In Amdocs Systems Group Ltd v Langton the issue was whether an employee was entitled to rely on the description of the benefit in the job description and associated correspondence in circumstances where there had been changes to the insurance contract between the employer and the insurer that limited the amount of pay that the employee would receive.
Upon commencing work in 2003, Mr Langton received correspondence from the employer which included a summary of benefits which made reference to a ‘Group Income Protection Scheme’. It was stated that his entitlement under the scheme would be triggered after 13 weeks of incapacity at which point, he would get 75 per cent of his wages. Importantly there was also reference to this payment being subject to a 5 per cent ‘escalator’ each year so that it was, to an extent, inflation proof.
Langton was signed off sick from 2009 and subsequently received payments equivalent to 75 per cent of his wages under the scheme.
However, after the business transferred in 2015 and enquiries were made about his entitlement under the scheme, he realised that the ‘escalator’ provisions had never been applied so there had been no annual increase to the amount of the payments.
Langton brought a claim for the shortfall. In response, the employer disputed that there were any monies due as the entitlement to an annual increase in payments had been removed from the insurance policy in 2008.
The Court of Appeal upheld the Employment Appeal Tribunal’s decision that Langton had been entitled to rely on the description of the benefit in the documentation sent to him. This meant he was contractually entitled to the ‘escalator’ and annual increases in payments should have been applied. The wording in the summary of benefits was clear regarding the entitlement and there had been a continuing unlawful deduction from wages.
The employer’s argument that the correct construction of the documentation was that its obligation was limited to the amount in respect of which was covered by the insurance was rejected.

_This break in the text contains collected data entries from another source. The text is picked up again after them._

DFT-r2SCAN run on Mg2HgZnSe4 (I-42m), (114) surface finished: surface energy per unit area = 0.52 J/m²
DFT-r2SCAN run on Ag₂InGaS₄ (103) (I4̄2m) finished: surface energy per unit area = 0.46 J/m²
DFT-r2SCAN run on V₅C₂ (131) (C2/m) finished: surface energy per unit area = 2.98 J/m²
r2SCAN+rVV10 run on Sb₂TeS₂ (0001) (R3̄m) finished: surface energy per unit area = 0.15 J/m²
r2SCAN+U run on MnSn2O6 (Pbcn), (110) surface finished: surface energy per unit area = 1.63 J/m²
DFT-r2SCAN run on Ru₂MnAl (100) (Fm3̄m) finished: surface energy per unit area = 2.75 J/m²
r2SCAN+rVV10 run on Pb₂GeTeSe₂ (112̄0) (P3m1) finished: surface energy per unit area = 0.48 J/m²
DFT-r2SCAN run on CaAg₂Ge₂ (103) (I4/mmm) finished: surface energy per unit area = 0.87 J/m²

Simulation summary

When V4SnN2O [P-6m2] is calculated with r2SCAN, the volume is 11.1 Å³ per atom.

Simulation summary

compound & symmetry & case & functional & remark & calculated bandgap energy [eV] & experiment \\
\hline
Y$_2$CoIr$_2$Au & C2/m & - & LDA & - & 0.00 & - \\
LiMgPtBi & F$\bar{4}$3m & - & HSE06 & - & 0.00 & - \\
ScNbBi & I4/mmm & - & MS2 & - & 0.00 & - \\
As$_4$Se$_5$ & P2$_1$/m & on the lattice of As4S5 & r2SCAN+D3(BJ) & - & 1.14 & - \\
FeCo$_3$Pt$_3$ & R3m & - & PBEsol & - & 0.00 & - \\
Mn2In & Cmcm & - & HSE06 & not the ground state; doubtful: it relaxed to a cell whose proportions differ from the given one's by over 8% & 0.00 & - \\
LiBGeS$_4$ & C2 & - & r2SCANh & - & 2.22 & - \\
Ba$_3$SrZn$_3$Br$_{14}$ & P31m & - & PBEsol & - & 2.74 & - \\
CH4N2Te & Pnma & - & OFR2 & - & 2.80 & - \\
NbMnC & P$\bar{6}$2m & on the lattice of HfMnC & r2SCAN & - & 0.00 & - \\
tetragonal PbTiO$_3$ & P4mm & - & HSE06 & - & 3.21 & - \\
MoN & Pnma & - & MS2 & - & 0.00 & MoN (hexagonal, ordered, P63mc): band gap 0 eV (a metal, no gap) \\
ordered GaOCl$_{0.5}$Br$_{0.5}$ & Pmm2 & - & QSGW & - & 5.79 & - \\
Ba2SrCdTe4 & P2/m, no. 10 & - & HSE06 & - & 1.57 & - \\
Co$_2$HfGe$_2$ & I4/mmm & - & rVV10 & - & 0.00 & - \\
PbZn$_7$O$_8$ & P3m1 & - & r2SCAN+rVV10 & - & 1.59 & - \\
ordered Na$_{0.5}$Li$_{0.5}$Sn$_2$Cl$_5$ & I422 & - & WC & - & 2.63 & - \\
ZnHfO$_3$ & R$\bar{3}$c & - & PBE0 & - & 5.97 & - \\
Zn4SeSTe2 & Ama2 & - & EV93 & - & 1.51 & - \\
CH$_4$N$_2$Se & Pmc2$_1$ & +1.8% shear strain between [100] and [001] & LDA & - & 2.67 & - \\
C$_6$H$_2$Br$_2$N$_2$O & P2$_1$2$_1$2$_1$ & at 2 GPa & r2SCAN+D3(BJ) & - & 1.89 & - \\
Co$_5$Fe$_3$ & Cmmm & - & LDA & - & 0.00 & - \\
InTlF$_6$ & R$\bar{3}$ & - & N12-SX & - & 4.44 & - \\
LiNbOsSn & F$\bar{4}$3m & - & LDA & - & 0.27 & - \\
BaMoSe3 & P63/mmc & - & HSE12s & - & 0.00 & - \\
Ga$_2$B$_2$P$_3$Sb & R3m & - & HSE06 & - & 1.29 & - \\
C$_2$ClNO & P$\bar{1}$ & - & HSE06+D3 & - & 5.13 & - \\
V$_2$Os & P$\bar{3}$m1 & - & SOGGA11 & - & 0.00 & - \\
Cs2Rb2HgSb2 & R-3m & - & RS-DDH & - & 1.60 & - \\
Ca$_2$OsBiO$_6$ & R$\bar{3}$ & -3% biaxial strain in the (0001) plane, other dimensions held & LMBJ & - & 1.60 & - \\
C30H20 & P-1 & at 1 GPa & AK13 & - & 1.63 & - \\
Sc5RuAu4 & P4/mmm & - & PBEsol & - & 0.00 & - \\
ωB97M-V/SMD//B3LYP-D4 predicts that the aqueous cleavage of the Al-O bond of Al(OH)F(H2O)-OAl(OH)2(H2O) (a cluster model of Al2O3) by OH⁻ (3 further explicit waters, etchant at 1 mol/L, hydrolysis) (remark: this method missed its lab check; the metal has fewer neighbors than in many solids, so may react far more easily than its film; the metal may hold too few waters; ωB97M-V's barriers on metals are below measured ones; forms with a further bridge, which can be much lower, were left out) has a gas-phase electronic contribution to the activation free energy at 25 °C of 45.7 kJ/mol, a continuum solvation component of the Gibbs free energy barrier at 25 °C of -14.7 kJ/mol, a ΔZPE‡ at 25 °C of -3.0 kJ/mol, a thermal correction to ΔH‡ at 25 °C (ZPE not included) of -2.5 kJ/mol and a −TΔS contribution to ΔG‡ at 25 °C of 5.6 kJ/mol.
HSE gives Au on Si's site next to interstitial F in diamond cubic Si (space group Fd-3m) (charge +1, spin 1/2, about Cs symmetry, nucleus: Au with 6 Si at 2.44 to 2.91 Å and 1 F at 2.57 Å, part of the defect, 2.46 Å from the atom with the most spin) (remark: transition-metal guests' couplings missed their lab check) a ¹⁹⁷Au principal hyperfine coupling constant of smallest magnitude of -42.3 MHz, a ¹⁹⁷Au principal hyperfine coupling constant of intermediate magnitude of -85.7 MHz, a principal component of the ¹⁹⁷Au HFC tensor with the largest absolute value of -87.6 MHz and a core-polarization part of the isotropic ¹⁹⁷Au hyperfine coupling of -3.19 MHz.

DFT results

Compound & Space group & Method & Result \\
\hline
ordered Mg0.5Zn0.5Te & Cm & r²SCAN+rVV10 & avg. on-site spring constant k of Mg 87 N/m; avg. on-site spring constant k of Zn 78 N/m; avg. on-site spring constant k of Te 107 N/m \\
Ga1 Rh1 Ru1 Ti1 & F-43m & r2SCAN & avg. on-site spring constant k of Ti 183 N/m; avg. on-site spring constant k of Ru 225 N/m; avg. on-site spring constant k of Rh 206 N/m; avg. on-site spring constant k of Ga 158 N/m \\
In1 S3 Sc1 & P2_1/m & r²SCAN+rVV10 & avg. on-site spring constant k of Sc 130 N/m; avg. on-site spring constant k of In 160 N/m; avg. on-site spring constant k of S 123 N/m \\
Cu1 Ge1 O3 & P2_1/c & r2SCAN & avg. on-site spring constant k of Cu 221 N/m; avg. on-site spring constant k of Ge 446 N/m; avg. on-site spring constant k of O 260 N/m \\
As1 Be1 P1 Sn1 & Cc & r2SCAN & avg. on-site spring constant k of Be 123 N/m; avg. on-site spring constant k of Sn 188 N/m; avg. on-site spring constant k of As 167 N/m; avg. on-site spring constant k of P 178 N/m \\
As4 Hf2 Ni4 Zr1 & Pm & r2SCAN & avg. on-site spring constant k of Hf 176 N/m; avg. on-site spring constant k of Zr 201 N/m; avg. on-site spring constant k of Ni 110 N/m; avg. on-site spring constant k of As 188 N/m \\
O2 Pd1 & R-3m & r²SCAN+rVV10 & avg. on-site spring constant k of Pd 597 N/m; avg. on-site spring constant k of O 250 N/m \\
Fe3 H6 Na1 O14 S2 & C2 & r²SCAN+U & avg. on-site spring constant k of Na 15 N/m; avg. on-site spring constant k of Fe 273 N/m; avg. on-site spring constant k of H 263 N/m; avg. on-site spring constant k of S 1211 N/m; avg. on-site spring constant k of O 374 N/m \\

Simulation summary

Crystal & Space group & Method & Polycrystalline shear wave velocity [km s⁻¹] & Debye characteristic temperature from elastic data [K] \\
\hline
trigonal Sc$_3$NiPt$_2$ & P-3m1 & PET-OMAD-S (machine-learned potential) & 2.133 & 279.1 \\
GdCuMnGe2 & I-4m2 & DFT-r2SCAN & 2.686 & 341.3 \\
Al4AsSb3 & P3m1 & BEEF-vdW & 2.750 & 296.8 \\
Zn2SeTe & Pmc21 & DFT-PBEsol & 2.135 & 242.8 \\
orthorhombic Ti$_2$Ni$_3$Pd$_3$ & C222 & EAM (force field) & 1.711 & 237.9 \\
triclinic Mg$_4$Hg$_2$TeS$_5$ & P1 & PET-OMAD-S (machine-learned potential) & 1.861 & 214.0 \\
monoclinic CdHgZn$_2$TeSe$_3$ & Cm & Stillinger-Weber (force field) & 2.078 & 231.4 \\
trigonal In$_5$AlP$_6$ & P3m1 & DFT-PBEsol & 2.740 & 313.4 \\
tetragonal Ga$_5$PSb$_4$ & I-4 & DFT-PBEsol & 2.532 & 280.4 \\
monoclinic Zn$_5$Ag$_3$Al$_4$ & Cm & DFT-r2SCAN & 2.497 & 331.4 \\
monoclinic Cd$_2$ZnSeTeS & Cc & PET-MAD-S 1.6 (machine-learned potential) & 1.844 & 204.8 \\
ScMnFe3Co & R3m & MACE-MPA-0 (machine-learned potential) & 3.014 & 420.8 \\
monoclinic HgZn$_3$Te$_3$S & Cm & PET-OMAD-S (machine-learned potential) & 1.818 & 201.6 \\
LaTi2GaC & P4/mmm & DFT-PBEsol & 2.907 & 367.0 \\
InAl3P2Sb2 & P-4m2 & DFT-HSE06 & 3.037 & 339.6 \\
orthorhombic MgCd$_4$SeTe$_4$ & Imm2 & DFT-PBEsol & 1.590 & 166.5 \\
Sr2ZnNi3Si4N2 & C222 & PET-OMat-S (machine-learned potential) & 3.208 & 429.8 \\
monoclinic Ta$_4$Ni$_5$Ir$_3$ & C2/m & MACE-MPA-0 (machine-learned potential) & 2.593 & 357.9 \\
tetragonal Zr$_4$Ta$_4$AgAu$_3$ & I4mm & PET-OMAD-S (machine-learned potential) & 1.966 & 247.8 \\
triclinic Mg$_4$ZnCdSe$_6$ & P1 & MACE-MPA-0+D3(BJ) (machine-learned potential) & 2.066 & 233.6 \\
orthorhombic ZnRuGa & Pmmm & DFT-HSE06 & 2.777 & 361.1 \\
monoclinic AuIn & C2/m & DFT-PBEsol & 0.919 & 111.1 \\
Br$_2$Cl$_2$CsOTa & No. 5 & DFT-PBEsol & 1.419 & 154.4 \\
tetragonal Ga$_5$P$_4$As & I-4m2 & DFT-PBEsol & 3.397 & 409.2 \\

A reference to the benefit being insurance backed did not have the effect that the employer’s obligation was limited to the extent of that cover. Much clearer wording would be required to limit the entitlement in this way.
The decision is an important reminder that if the payment of long-term sickness benefits is to be linked to an insurance backed scheme it is essential that in the correspondence sent to the employee it is expressly referred to as being subject to any changes to the insurance policy and conditional on the payments being received from the insurer.
As this case shows, where benefits of this nature are set out in writing at the start of employment it is likely that they will be contractually enforceable and in the absence of any express provision the courts are unlikely to imply a limitation. In the event that changes are required these will need to be communicated to the employee and agreement reached or steps will be needed to validly vary the contract.
In the absence of any express limitation or variation of terms the practical impact is that the cost of the benefits will need to be met by the employer even if this was not the intention.